Copy out every line of the data that has the word "vacant" somewhere in it.
_ _ _
Simulation summary

Q: What does vdW-DF-cx give for Ca2SnS4 in Pbam?
A: The mean atomic volume is 22.3 Å³/atom.

Q: What does DFT-PBEsol give for gamma′-Co4N (+1% axial strain in the [111] direction)?
A: The mean atomic volume is 9.9 Å³/atom.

Simulation summary

| crystal | space group | system | theory | result |
|---|---|---|---|---|
| Ga2HfS6Zn | C2/c | - | r2SCAN+rVV10 | formation energy from the elements -1.04 eV per atom |
| Cu2GeSb2S6 | I-42m | (101) surface | r2SCAN+rVV10 | surface energy γ 0.36 J/m^2 |
| GaMn2Ni5 | I4/mmm | - | DFT-r2SCAN | bulk modulus K 173 GPa |
| In3Te4Br | Cc | - | r2SCAN+rVV10 | formation energy from the elements -0.51 eV per atom |
| BaBrNaPo | P4/nmm | (102) surface | DFT-r2SCAN | surface energy γ 0.24 J/m^2 |
| C2Co2LuY | P4_2/mcm | - | PBEsol+DMFT at 600 K with a fixed double counting | magnetic-ion contribution to the states at the poorer edge of the DMFT gap (0 if there is no gap or a wide band sets it) 0.00 % |
| O5W2Zn | Pbca | - | DFT-r2SCAN | net spin moment 0.00 μ_B/atom |
| BaLaLiS2Te | Pnma | - | DFT-r2SCAN | average volume per atom 27.5 Å³/atom |
| FePd2Al3 | P4/mmm | - | DFT-r2SCAN | crystal density 7.18 g/cc; formation energy with respect to competing phases 32 meV atom⁻¹; energy of cohesion 4.61 eV per atom; total DOS at the Fermi energy 0.31 per eV per atom |
| AgFeO4Se | Pbca | - | r2SCAN+U+rVV10 | crystal density 5.72 g/cc; formation energy with respect to competing phases 30 meV atom⁻¹ |
| Al2RhSe5 | Pm | - | r2SCAN+rVV10 | average volume per atom 24.0 Å³/atom |
| GeIr2Pd | Cmcm | - | DFT-r2SCAN | crystal density 14.86 g/cc; formation energy with respect to competing phases 195 meV atom⁻¹; energy of cohesion 5.64 eV per atom; total DOS at the Fermi energy 0.75 per eV per atom |
| LiNiO4Rh | Imma | - | r2SCAN+U | formation energy from the elements -1.30 eV per atom |
| Li2Al3AsS4 | I-4m2 | (118) surface | DFT-r2SCAN | surface energy γ 0.76 J/m^2 |
| Ca2O6TaW | P2_1/c | - | DFT-r2SCAN | net spin moment 0.00 μ_B/atom |
| AlMoS5Zr | Pca2_1 | - | r2SCAN+rVV10 | net spin moment 0.00 μ_B/atom |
Computed values

We ran r2SCAN meta-GGA on Pt substituting for Rh in KRhO2 (R-3m) (1 in 7) and found that its unit-cell edge length a is 3.226 angstrom, its lattice constant c is 17.04 angstrom, its average bond length at the dopant site (6 nearest neighbors) is 2.150 angstrom and its change in average atomic volume is 1.373 %.
When the MgNiSn2 (100) surface (Cmmm) (9.2 Å thick) is calculated with DFT-LDA, the WF is 4.34 eV.
When Mn substituting for Cu in Sr2Cu2SSeF2 (P4mm) (1 in 8) is calculated with HSE06 hybrid DFT (remark: doubtful: the moment doesn't fit the electron count, so bands are partly filled on this k-mesh), the calculated largest energy gap near the Fermi level is 2.043 eV, the calculated energy separation between the highest filled and lowest empty states is 0.000 eV, the total spin magnetic moment of the cell is 4.25 μ_B and the maximum site-projected spin moment is 3.932 μ_B.
We ran GGA-PBEsol on the LaCo2SiP (100) surface (I4mm) (7.9 Å thick) and found that its WF is 3.89 eV.
When a neutral vacant Sb site (Va_Sb) in Ni9Si2Sb (P4/mmm) (48-atom host supercell, chemical potentials taken from the elemental phases) is calculated with PET-OMat-S (machine-learned potential), the formation energy is 1.87 eV.
When Ga substituting for Si in Ge5Si (P2/m) (1 in 8) is calculated with r2SCAN meta-GGA, the unit-cell edge length a is 6.898 angstrom, the cell length b is 3.984 angstrom, the lattice constant c is 9.757 angstrom, the average bond length at the dopant site (4 nearest neighbors) is 2.432 angstrom and the change in average atomic volume is 0.285 %.
When L12 TaIr3 is calculated with HSE06 hybrid DFT, the calculated band gap is 0.00 eV.
We ran GGA-PBEsol on a neutral vacant La site (Va_La) (site 1 of 2) in La3ScSn12 (P4/mmm) (32-atom host supercell, chemical potentials taken from the elemental phases) (remark: doubtful) and found that its formation energy is 2.85 eV.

Calculated properties

| Crystal | Symmetry | Theory | Remark | Enthalpy of formation [eV per atom] |
|---|---|---|---|---|
| NbCoSi | Pnma | TM | doubtful: it includes the strain energy of another functional's geometry | -0.85 |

fluorinated monoclinic HfO2(-111) surface (18.3 F/nm²), Hf atom (bonded to 4 Cl, and to 2 F of the surface) of intact adsorbed HfCl4, adsorbed at a surface density of 0.76 × 10¹⁴ per cm²; r²SCAN ΔSCF on r²SCAN+rVV10 geometries (remark: its lab check passed, but had no case like this; the surface is metastable, as it has a lower form; partly dissociated, with a bond stretched by over 18%; its calibration, in a metal, may not carry over; a bond of the surface opens; less sure for a transition metal in a compound); Hf 4f7/2 binding energy (referenced to the vacuum level of the adsorbate-free surface, calibrated to one measured line) 23.66 eV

{"compound": "V_O containing one H in a-InGaZnO4", "system": "H bound to a pair of In atoms at distances of 1.82 and 2.16 Å, q = -1, no O closer to H than the one at 2.61 Å", "method": "r²SCAN", "remark": "a learned potential made the glass; this method's wavenumbers just missed their lab check", "highest harmonic wavenumber of H [cm⁻¹]": 1435, "net charge on H by Bader partitioning [e]": -0.43}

First-principles data

Formula & System & Method & Remark & Mean Bader charge of the Si bonded to it (before the kick) [e] \\
\hline
H-terminated Si(100)-(2×1) (initially one H per dimer atom) with 6.8 H atoms per nm² replaced by F & recoil ejection of F from the surface, kick along the outward normal to the F atom, which has 1 F-Si bond to the surface and is outermost, 1.18 nm² cell at 0 K & r2SCAN & Bader's method divides the host's own bonds unreliably & 0.82 \\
SiH3 adsorbed on Ru(0001) with an O precoverage of 7.9 nm⁻², 1.02 nm² cell | RPBE//rev-vdW-DF2 (remark: the same calculation in rev-vdW-DF2 missed its lab check on clean surfaces) | formation energy referenced to gas-phase SiH4 and H2: -1.01 eV | coverage-induced change in adsorption energy from the clean surface (positive if weaker): 0.94 eV
Mo(CH2CCH2)Cp(CO)2 adsorbed on Mo(321) | RPBE//rev-vdW-DF2 (remark: the same calculation in rev-vdW-DF2 missed its lab check) | ΔEf [Mo(s), CH4(g), H2O(g), H2(g) reference]: 11.43 eV
interstitial O2 in a-InGaZnO4 (cooling rate 3 K/ps), at a site beside a void where it rests at charge 0 as a triplet O2 molecule, with O bonded to no metal, and O bonded to no metal, Fermi level at the conduction band minimum, against O2 gas | HISS (remark: a learned potential made the glass; not checked against measurements, and a related check on crystals missed; without dispersion; one site in one model; includes a lasting rearrangement of the glass) | formation energy in charge state -1: 0.26 eV | formation energy in charge state -2: -0.27 eV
Calculated properties

Ca4As2ClBr in P2/m / HSE06 / theoretical band-gap energy: 2.19 eV
trigonal gold silver chloride (AuAgCl₆) in P312 / SevenNet-0 (machine-learned potential) / volume: 25.5 Å³/atom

Crystal	Space group	System	Method	Calculated energy band gap [eV]
monoclinic SrBi$_2$O$_4$	C2/m	under uniaxial strain of +2% in the [001] direction, other dimensions fixed	RS-DDH+SOC	4.14
hexagonal HfAuAl	P-6m2	-	HSE12s	0.00
CsCl-type RuGa	-	-	r²SCAN-L	0.00
rhombohedral Ga$_2$Al$_2$BP$_5$	R3m	under biaxial strain of +1.5% in the (10-10) plane, other dimensions fixed	HSEsol	1.51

First-principles data

r2SCAN+rVV10 predicts that orthorhombic Sb2SiSr5 in No. 62 has a mean electron effective mass of 0.82 m_e. r2SCAN gives rhombohedral O4Pa2Se in No. 166 a mean electron effective mass of 5.00 m_e.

Computed values

Task: estimate the DFT-r2SCAN result for MgPd6Ag2 (P42/mnm).
Answer: L* (CIELAB colour) 82, CIE a* 0.00, CIE 1976 b* coordinate 6 and metric chroma C*_ab 6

Rb2HfOF4 [C2/m] by r2SCAN+rVV10 => V/N 17.2 Å3/atom
C15 Fe2Hf by r²SCAN => maximum local moment m_max 2.46 μB, spontaneous magnetization 0.99 T, magnitude of the spin polarisation of the Fermi-level density of states 5 %, energetic preference for ferromagnetism over the lowest-lying alternative ordering 116 meV per magnetic atom [measured: net moment 1.12 μB/atom (at 4.2 K)]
_ _ _
RESPONSE FOR THIS EXERCISE:
When a neutral vacant Sb site (Va_Sb) in Ni9Si2Sb (P4/mmm) (48-atom host supercell, chemical potentials taken from the elemental phases) is calculated with PET-OMat-S (machine-learned potential), the formation energy is 1.87 eV.
We ran GGA-PBEsol on a neutral vacant La site (Va_La) (site 1 of 2) in La3ScSn12 (P4/mmm) (32-atom host supercell, chemical potentials taken from the elemental phases) (remark: doubtful) and found that its formation energy is 2.85 eV.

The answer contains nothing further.